» Required action: The answer must consist of every line below that holds the word "doped".
####################
## tin dioxide (SnO$_2$) in P3$_2$21, (0001)-oriented surface, 6.4 Å thick film
PBE results
electron affinity: 6.56 eV
measured: SnO2 (P42/mnm): electron affinity 4.3 eV

## lanthanum yttrium oxide (LaYO$_3$) in R32
HSE06@PBE results
computed smallest direct gap: 5.953 eV

## lead bromide (PbBr$_2$) in Pnma, nanosheet, number of layers: 2
LDA results
remark: doubtful
hole mass (harmonic mean over directions): 1.264 m_e

## hafnium titanate (HfTiO$_4$) in P2/c, (001)-oriented surface, 10.2 Å thick film
RPBE results
remark: doubtful: it includes the strain energy of another functional's geometry
surface energy: 0.88 J/m²

## Re2AlB2 in Cmmm, neutral Al vacancy, 25-atom cell, from the pure elements
PET-OMAD-S (machine-learned potential) results
defect formation energy: 1.30 eV

## Al$_5$Ta$_3$ in Pmmm, neutral missing Al atom (site 1 of 4), tantalum-rich, 32 atoms/cell
r2SCAN results
defect formation energy: 2.08 eV

## H$_2$MnO$_2$ in C2/m, Bi on the Mn site, 1 in every 6 substituted
rev-vdW-DF2 results
lattice constant a: 5.973 Å
lattice constant b: 3.450 Å
lattice constant c: 4.587 Å
mean distance from the doped site to its 6 nearest neighbours: 2.502 Å
change in volume per atom: 7.668 %

## IrRu$_2$ in Immm, (100)-oriented surface, 8.1 Å thick film
RPBE results
work function: 3.91 eV

## MoTaW$_2$Se$_8$, nanosheet
PBE results
energy of mixing from WMoSe4 and WTaSe4 as such sheets: 7.121 meV/atom

## beta-zirconium monosilicide in Cmcm
LDA results
remark: doubtful: it includes the strain energy of another functional's geometry
energy of formation: -1.05 eV per atom
measured: ZrSi (phase not stated): formation enthalpy -155 kJ/mol (298 K)

## ReVS₃Te in Pmn2₁, no. 31, 2D sheet, 1 layer thick
SCAN results
hole mass (harmonic mean over directions): 2.053 m_e

## HfCo$_2$Si$_2$ in I4/mmm
MACE-MPA-0 (machine-learned potential) results
energy of formation: -0.76 eV per atom

## MgCdSTe in P3m1, (11-20) surface, 8.6 Å film
SevenNet-0 (machine-learned potential) results
surface energy: 0.23 J/m²

## CdNiTiTe4, sheet
PBE results
lattice constant a: 3.817 Å
height between the outermost atoms: 10.74 Å

## SnPbSe$_2$Te in R3m
rVV10 results
energy of formation: -0.30 eV per atom

## IrSi$_2$, slab model of the (111) surface, approximately 10 Å thick, with Ge on the outermost Si sites
PBEsol results
mean distance to the nearest neighbour: 2.438 Å
height between the outermost atoms: 8.375 Å
distance from a replaced site to the nearest atom of the rest of the film: 2.479 Å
MACE-MPA-0+D3(BJ) (machine-learned potential) predicts that Ba substituting for Ti in cubic TiS2 (Fd-3m) (1 in 16) has a ΔE_sub of 1.73 eV.
r2SCAN meta-GGA gives orthorhombic Ti4Ru3Cu intermetallic (Fmmm, orthorhombic) an a-axis lattice constant of 6.139 Å, a lattice parameter b of 8.672 Å, a c-axis length of 17.36 Å, a mass density of 8.023 g/cm^3, a mean nearest-neighbour (NN) spacing of 2.653 Å and a mean nearest-neighbour (NN) distance of copper for a coordination number of 8 of 2.658 Å.
GGA-PBEsol predicts that Ge substituting for In (site 2 of 2) in In4GaAlN6 (R3) (1 in 8) has a computed widest gap in the density of states around E_F of 0.232 eV and a computed gap between the highest occupied and lowest unoccupied levels of 0.000 eV.
DFT-LDA predicts that orthorhombic K5H4F(100) surface (Immm, orthorhombic) (5.9 Å film) has a valence band maximum below the vacuum level of 3.65 eV.
HSE06 hybrid DFT gives the (100) surface plane of tetragonal CoPt3 intermetallic (I4/mmm, tetragonal) (3.8 Å film) a computed energy band gap of 0.00 eV.
GGA-PBEsol predicts that a neutral Ni-on-C antisite defect (Ni_C) in cubic nickel gold carbide (Ni3AuC) (Pm-3m, cubic) (35-atom cell, from the pure elements) has an energy of formation of 2.15 eV.
r2SCAN meta-GGA predicts that Ga substituting for In (Ga_In) in delafossite AgInO2 (1 in 7) has an a-axis lattice constant of 3.240 Å, a c-axis length of 18.90 Å, a ⟨d⟩ from the doped site to its 6 NNs of 2.020 Å and a relative change in mean atomic volume of -2.918 %.
HSEsol predicts that the (100) surface of Hf2Zr3Rh3 (Immm) (8.5 Å film) (remark: doubtful: it includes the strain energy of another functional's geometry) has a surface formation energy of 2.25 J/m2.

{"formula": "cesium molybdenum sodium fluoride Cs₂MoNaF₆", "sg": "Fm3̄m, No. 225", "xc": "MACE-MPA-0 (machine-learned potential)", "bulk modulus B0 [GPa]": 38}
{"formula": "Ru-Co compound Ru₂Co", "sg": "P3̄m1, No. 164", "xc": "LAK", "DOS near EF (about ±0.2 eV) [states/eV per atom]": 0.930, "average Fermi velocity [10⁵ m/s]": 4.754, "spin polarisation near the Fermi level [%]": -10.51, "largest on-site spin moment [Bohr magnetons]": 2.102}
{"formula": "Al2AsSb", "sg": "R3m", "xc": "PBEsol", "formation energy from the elements [eV atom⁻¹]": -0.23}
{"formula": "GeSiSn₂", "sg": "Pmm2, No. 25", "case": "(001)-plane biaxial strain: -0.75%", "xc": "PBEsol", "unit-cell parameter a [Å]": 4.198, "unit-cell edge length b [Å]": 4.254, "c-axis length [Å]": 6.127, "calculated density [g cm⁻³]": 5.132, "mean nearest-neighbour distance [Å]": 2.542, "minimum first-shell coordination distance d_min of Si [Å]": 2.475}
{"formula": "magnesium vanadium oxide MgV₂O₄", "sg": "Cmcm, No. 63", "xc": "PBE", "calculated density [g cm⁻³]": 4.688, "mean nearest-neighbour distance [Å]": 2.006, "unit-cell parameter a [Å]": 2.823, "unit-cell edge length b [Å]": 9.638, "c-axis length [Å]": 9.904, "smallest separation between any vanadium atom and another atom [Å]": 1.966, "expt.": "MgV2O4 (spinel, Fd-3m): density = 4.246 g/cm³ (X-ray density)"}
{"formula": "barium potassium sulfide BaK₂S₂", "sg": "P3̄m1, No. 164", "xc": "PET-OMAD-S+D3(BJ) (machine-learned potential)", "remark": "without LO-TO splitting", "highest phonon wavenumber at q = 0 (without LO–TO splitting) [cm^-1]": 207}
{"formula": "zirconium tin selenide Zr₂SnSe₆", "case": "2D sheet", "xc": "LDA", "mean nearest-neighbour distance [Å]": 2.664, "vertical height h between the lowest and highest atoms [Å]": 3.160, "unit-cell parameter a [Å]": 6.466, "⟨d⟩ from the Sn site to its 6 NNs [Å]": 2.696}
{"formula": "titanium zinc lead carbide Ti₄ZnPbC₂", "sg": "P6̄m2, No. 187", "case": "-3% axial strain along [112̄0] at fixed cross-section", "xc": "PBE", "energy relative to the unstrained structure [meV per atom]": 12.18, "uniaxial normal stress (compression negative) [GPa]": -8.889}
{"formula": "cadmium zinc oxide CdZnO₂", "sg": "P3m1, No. 156", "case": "using the MgZnO₂ cell parameters", "xc": "PBEsol", "mean nearest-neighbour distance [Å]": 1.926, "⟨d⟩ from the Cd site to its 4 NNs [Å]": 2.069}
{"formula": "Pb2ZrSnO6", "sg": "P4/mmm", "xc": "r2SCAN", "formation energy from the elements [eV atom⁻¹]": -2.20}
{"formula": "SrPbCrNbO6", "sg": "F-43m", "case": "-2.25% biaxial strain in the (001) plane", "xc": "PBE", "calculated density [g cm⁻³]": 7.248, "mean nearest-neighbour distance [Å]": 2.117, "minimum first-shell coordination distance d_min of Pb [Å]": 2.753, "maximum first-shell Pb–neighbour separation r_max [Å]": 2.809, "(001) out-of-plane strain [%]": 1.672}
{"formula": "tin zinc oxide SnZnO₂", "sg": "P4mm, No. 99", "xc": "PBE+D3(BJ)", "second-order elastic constant C44 [GPa]": -5.14}
{"formula": "B₄N₃P", "sg": "Cm, No. 8", "case": "under +2.4% shear between [010] and [100]", "xc": "r2SCAN", "remark": "doubtful", "electron effective mass m* [mₑ]": 0.43}
{"formula": "molybdenum rhenium sulfide MoReS₄", "sg": "P3̄m1, No. 164", "xc": "LDA", "DOS near EF (about ±0.4 eV) [states/eV per atom]": 0.460}
{"formula": "tungsten titanium oxide WTiO₄", "sg": "Cmmm, No. 65", "case": "+0.75% strain applied along the [001] axis", "xc": "PBE", "D(EF) [states/eV per atom]": 0.651, "energy relative to the unstrained structure [meV per atom]": 0.448, "uniaxial normal stress (compression negative) [GPa]": 1.918}
{"formula": "barium strontium hafnium oxide BaSrHf₂O₆", "sg": "P4/mmm, No. 123", "case": "(100)-plane biaxial strain: +2%", "xc": "PBE", "electron effective mass m* [mₑ]": 0.57}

Computed values

niobium disilicide (NbSi$_{2}$) (P6$_{2}$22), off-center P on the Nb site by RPBE + defect scattering theory (remark: not checked against measurements) → residual resistivity in the dilute limit (averaged over directions) 63.9 μΩ cm per at.%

Simulation summary

At the TASK level, CdHgSeTe (space group Pmm2) shows a theoretical E_gap of 0.6 eV.
At the M08-HX level, BaO (space group P6_3/mmc) shows a theoretical E_gap of 4.9 eV. As measured, BaO (Fm-3m) has a band gap of 3.95 eV.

TaCoSr₂O₆ [Fm3̄m, No. 225] by r2SCAN+U -> B<sub>0</sub> 191 GPa
RhPb<sub>2</sub> [#140] by DFT-r2SCAN -> B<sub>0</sub> 92 GPa
LaYNi<sub>2</sub>C<sub>4</sub> [#38] by DFT-r2SCAN -> B<sub>0</sub> 154 GPa
Rb<sub>2</sub>NiO<sub>2</sub> [#139] by r2SCAN+rVV10 -> B<sub>0</sub> 32 GPa
Ti2Ni3Ga [P-3m1] by DFT-r2SCAN -> B<sub>0</sub> 175 GPa
BaReO<sub>4</sub>Cl [#31] by r2SCAN+rVV10 -> B<sub>0</sub> 44 GPa
CdCl2-type NiCl<sub>2</sub> by r2SCAN+rVV10 -> B<sub>0</sub> 32 GPa [lab value: bulk modulus = 25.3 GPa]
BaPdSi<sub>2</sub>O<sub>6</sub> [#139] by r2SCAN+rVV10 -> B<sub>0</sub> 88 GPa
NaLi2LaBi2 [P-3m1] by DFT-r2SCAN -> B<sub>0</sub> 37 GPa
Co3Sn2S2 [R-3m] by DFT-PBE -> B<sub>0</sub> 102 GPa
orthorhombic Cr<sub>2</sub>B by DFT-PBE -> B<sub>0</sub> 293 GPa
VNi6Be [P4/mmm] by DFT-r2SCAN -> B<sub>0</sub> 226 GPa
In₃GaN₃As (space group Pm, monoclinic)
functional: WC
formation energy per atom: -0.04 eV per atom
## (0001) trigonal CsSbTeO6 surface in P312
r2SCAN results
ionization potential (IP): 5.37 eV

## (0 1 1) monoclinic CuCrAs2S6 surface in C2
r2SCAN+rVV10 results
remark: perhaps lowered by a distortion
surface energy: 0.30 J/m²

## triclinic InGa7O12 in P-1
HSE06 results
calculated Eg (with SOC): 3.94 eV

## (1 0 2) tetragonal YCuSb2 surface in P4/nmm
r2SCAN results
work function φ: 4.14 eV

## (1 1 0) ZnTe surface
HSE06, as a correction to r2SCAN+rVV10 results
ionisation potential at the HSE06 level: 5.63 eV
E_vac − EC (HSE06): 3.31 eV
lab value: ionisation energy = 5.76 eV ((110) face); ZnTe (F-43m): electron affinity = 3.5 eV (300 K)

## Mg2TeO5 in Cmcm
r2SCAN results
EST (hole): 0.726 eV
self-trapped hole (STH) level above Ev: 2.22 eV

## La4NiO8 in Cmmm, (021) surface, no spin
r2SCAN+U+rVV10 results
ionization potential (IP): 3.92 eV

## (1 0 0) orthorhombic InAl4Sb5 surface in Imm2
the study of adsorption in HSE06+D4 (starting from r2SCAN+rVV10's structures) results
E_ads(H) from HSE06+D4: 0.49 eV

## orthorhombic Mg3Sn2O7 in Cmc2_1
a hybrid's calculation of manganese's light (HSE06 ΔSCF on r2SCAN+U's structure, scaled to measurement) results
emission energy Eem of Mn²⁺: 1.881 eV

## cubic Rb3SbSe3 in P2_13
r2SCAN+rVV10 results
modulus of rigidity: 8 GPa
elastic modulus: 20 GPa

## (1 3 0) orthorhombic Hf4NiN2 surface in Cmcm
PET-MAD, on structures that it relaxed and DFT didn't results
remark: on (130), with the saddle 1.99 eV below the gas
Ea(N2(g) dissociative adsorption, MLIP//MLIP): 0.00 eV

## monoclinic Ta2CoSi2 in C2/m
r2SCAN results
largest atomic magnetic moment: 0.61 μB
μ_0M_s: 0.00 T
Fermi-level spin polarization magnitude: 0.00 %
E(lowest non-FM order) − E(FM): -20 meV per magnetic atom

## GdPdAl in Pnma, (100) surface
r2SCAN results
surface energy: 1.38 J/m²

## tetragonal CaTa2Ru3 in P4/mmm
r2SCAN results
atomic volume: 17.2 Å³ per atom

## InAlO3 in P63/mmc
evGW0 from r2SCAN results
evGW0 direct band gap: 5.44 eV

## PrIrGe in Pnma
r2SCAN results
bulk elastic modulus: 118 GPa

## (1 -1 0) triclinic LiGeSbTe3 surface in P1
r2SCAN+rVV10 results
surface energy: 0.37 J/m²

## DyPdAuSi2 in I-4m2
r2SCAN results
modulus of rigidity: 58 GPa
elastic modulus: 153 GPa

## tetragonal YZr2Sn in P4/mmm
r2SCAN results
modulus of rigidity: 39 GPa
elastic modulus: 100 GPa

## triclinic WZn15Sn16As24N8 in P1
r2SCAN results
atomic volume: 21.8 Å³ per atom

## cubic In7AlSb8 in F-43m
a search for surface states (r2SCAN+rVV10) results
remark: a narrow gap among heavy atoms, without spin-orbit coupling
calculated extension of empty surface states into the gap from the conduction band edge: 0.00 eV
calculated extent of occupied surface states into the band gap: 0.00 eV
calculated total extent of surface states into the band gap: 0.00 eV

## trigonal PtAgBi2 in P-3m1
r2SCAN+rVV10 results
modulus of rigidity: 24 GPa
elastic modulus: 66 GPa

## trigonal Bi4GeSe7 in P-3m1, Fe interstitial
the study of a defect (r2SCAN+rVV10, against HSE06's band edges) results
ΔHf of the defect at EF = E_VBM + Eg/2 in its most favorable growth limit: 0.62 eV
energy to form the interstitial from its elemental reservoir at a mid-gap Fermi level: 0.34 eV

## (1 1 -1) monoclinic NiPdSn2 surface in P2_1/m
r2SCAN results
energy of fluorine adsorption with the regularized-restored SCAN (r²SCAN) functional: -0.685 eV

Calculated properties

Task: estimate the r2SCAN+rVV10 result for SrLaZr2O6 (I-42m) (on the lattice of SrLaTi2O6).
Answer: computed E<sub>gap</sub> 0.00 eV

Q: What does DFT (r2SCAN) give for TiSnSe<sub>4</sub> (titanium tin selenide) (P-3m1)?
A: The computed E<sub>gap</sub> is 0.20 eV.

Q: What does DFT (PBEsol) give for Y4S5Te (C2/m) (on the lattice of Bi4S5Te)?
A: The computed E<sub>gap</sub> is 0.45 eV.

Q: What does r2SCAN+rVV10+SOC give for NaLiZnGeSe<sub>4</sub> (Pc)?
A: The computed E<sub>gap</sub> is 2.12 eV.

Task: estimate the hybrid DFT (HSE06) result for NbTiGe (niobium titanium germanide) (I4/mmm) (lattice parameters set to NbNiGe values).
Answer: computed E<sub>gap</sub> 0.00 eV

Q: What does DFT (PBEsol) give for LaLu<sub>3</sub>O<sub>6</sub> (lanthanum lutetium oxide) (Pmn2<sub>1</sub>) (+1% biaxial strain parallel to (100))?
A: The computed E<sub>gap</sub> is 2.34 eV.

Q: What does DFT (PBEsol) give for Ti2CoN (Cmcm)?
A: The computed E<sub>gap</sub> is 0.00 eV.

Q: What does hybrid DFT (HSE06) give for the Ba-Al-Ga compound BaAl<sub>2</sub>Ga<sub>2</sub> (I4/mmm)?
A: The computed E<sub>gap</sub> is 0.00 eV.

Q: What does r2SCAN0 give for InGa<sub>5</sub>Sb<sub>6</sub> (indium gallium antimonide) (R3) (-2% biaxial strain parallel to (0001))?
A: The computed E<sub>gap</sub> is 1.50 eV.

Q: What does HSE06+D3(BJ) give for C<sub>2</sub>H<sub>3</sub>AgClN (P2<sub>1</sub>/m) (at a pressure of 6 GPa)?
A: The computed E<sub>gap</sub> is 4.05 eV.

Task: estimate the DFT (r2SCAN) result for KHf<sub>2</sub>N<sub>3</sub> (potassium hafnium nitride) (P-3m1).
Answer: computed E<sub>gap</sub> 2.18 eV

Task: estimate the DD-RSH-CAM result for MgAl<sub>2</sub>Se<sub>4</sub> (magnesium aluminum selenide) (P-42m).
Answer: computed E<sub>gap</sub> 3.65 eV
####################
» Written answer:
mean distance from the doped site to its 6 nearest neighbours: 2.502 Å
r2SCAN meta-GGA predicts that Ga substituting for In (Ga_In) in delafossite AgInO2 (1 in 7) has an a-axis lattice constant of 3.240 Å, a c-axis length of 18.90 Å, a ⟨d⟩ from the doped site to its 6 NNs of 2.020 Å and a relative change in mean atomic volume of -2.918 %.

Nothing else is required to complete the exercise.